PROBLEM DETAILS
According to the post below about an identity for analytic functions, what is f(x) replaced by before the right hand side is brought to the left?

EXCERPT TO READ
Name of analytic function identity

Doing partial integration on $$\int 1\times f(x)dx$$, one gets $$\int f(x)dx=xf(x)-\int xf'(x)dx+C$$ $$=xf(x)-\frac{x^2}2 f'(x)+\int \frac{x^2}2 f''(x)+C$$ $$=...=C+x\sum_{n=0}^\infty \frac{(-x)^n}{(n+1)!} f^{(n)}(x)$$
Replacing $$f(x)$$ by $$f'(x)$$ and bringing the right hand side to the left, this becomes $$\sum_{n=0}^\infty \frac{(-x)^n}{n!}f^{(n)}(x)=C$$

My questions:
A) Is this correct?
B) This identity was not hard to show and looks pretty nice, so I'm sure it has been found by other people, but I could not find any reference to it. Has it appeared anywhere before? If yes, what is its name?

DATA SECTION
W 9.754 5.042 15.706
W 1.892 5.247 15.701
W 2.445 0.828 15.935
Ga 4.299 6.23 15.866
W 8.64 9.369 15.883
W 2.744 8.576 16.045
W 5.167 10.007 16.377
W 7.449 1.069 16.648
W 10.383 0.954 16.754
Ga 6.513 7.602 17.014
Ga 8.356 3.403 17.085
Ga 3.336 3.594 17.138
W 0.51 9.113 17.296
Ga 9.172 7.054 17.436
Ga 4.619 1.607 17.828
Ga 0.437 4.215 17.967
O 0.391 2.061 18.289
Ga 3.749 8.914 18.267
Ga 6.861 9.777 18.345
O 0.623 9.222 19.336
Hf 7.405 1.98 19.748
Hf 0.69 0.724 19.782
O 7.496 3.91 19.826
O 1.685 6.388 19.987
O 5.331 1.707 20.117
O 5.585 6.048 20.081
O 9.131 0.94 20.229
Hf 10.489 7.464 20.207
O 3.823 8.6 20.165
O 6.502 9.882 20.265
O 3.205 4.478 20.439
Hf 3.731 6.534 20.44
O 8.432 7.714 20.515
O 2.699 1.109 20.579
Hf 7.455 5.718 20.732
Hf 1.138 4.455 20.767
O 9.764 5.544 20.985
Hf 4.501 10.345 20.99
O 0.349 2.648 21.257
Hf 4.235 2.991 21.31
O 0.525 0.176 21.783
Hf 7.431 8.93 21.753
O 7.493 1.957 21.879
O 0.683 7.994 21.938
Hf 9.47 1.435 22.277
O 6.691 7.137 22.277
O 3.634 6.823 22.444
O 7.712 4.786 22.51
O 4.355 1.281 22.582
O 2.638 3.156 22.597
O 5.315 3.941 22.59
O 5.515 9.374 22.598
O 2.977 9.791 22.621
Hf 2.036 1.178 22.698
O 1.081 5.11 22.729
O 8.532 10.098 23.018
Hf 9.576 5.234 23.181
Hf 2.068 8.087 23.247
Hf 6.898 3.061 23.482
O 9.036 3.029 23.751
Hf 5.415 7.307 23.802
O 9.417 7.038 23.862
O 0.368 1.405 23.981
Hf 2.713 4.707 24.04
Hf 4.58 0.022 24.221
O 6.459 1.048 24.258
O 2.646 0.794 24.736
O 3.875 8.55 24.699
O 1.877 6.559 24.754
O 4.224 5.973 24.885
O 6.482 8.734 24.921
O 0.973 8.799 24.865
Hf 7.813 10.25 24.941
O 4.105 3.485 25.099
O 6.622 6.192 25.092
O 10.095 4.978 25.153
O 1.695 3.662 25.324
Hf 10.235 2.97 25.522
O 6.782 3.35 25.52
Hf 10.389 7.007 25.608
Hf 0.806 0.119 25.677
O 9.342 0.745 25.872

ANSWER SECTION
f'(x)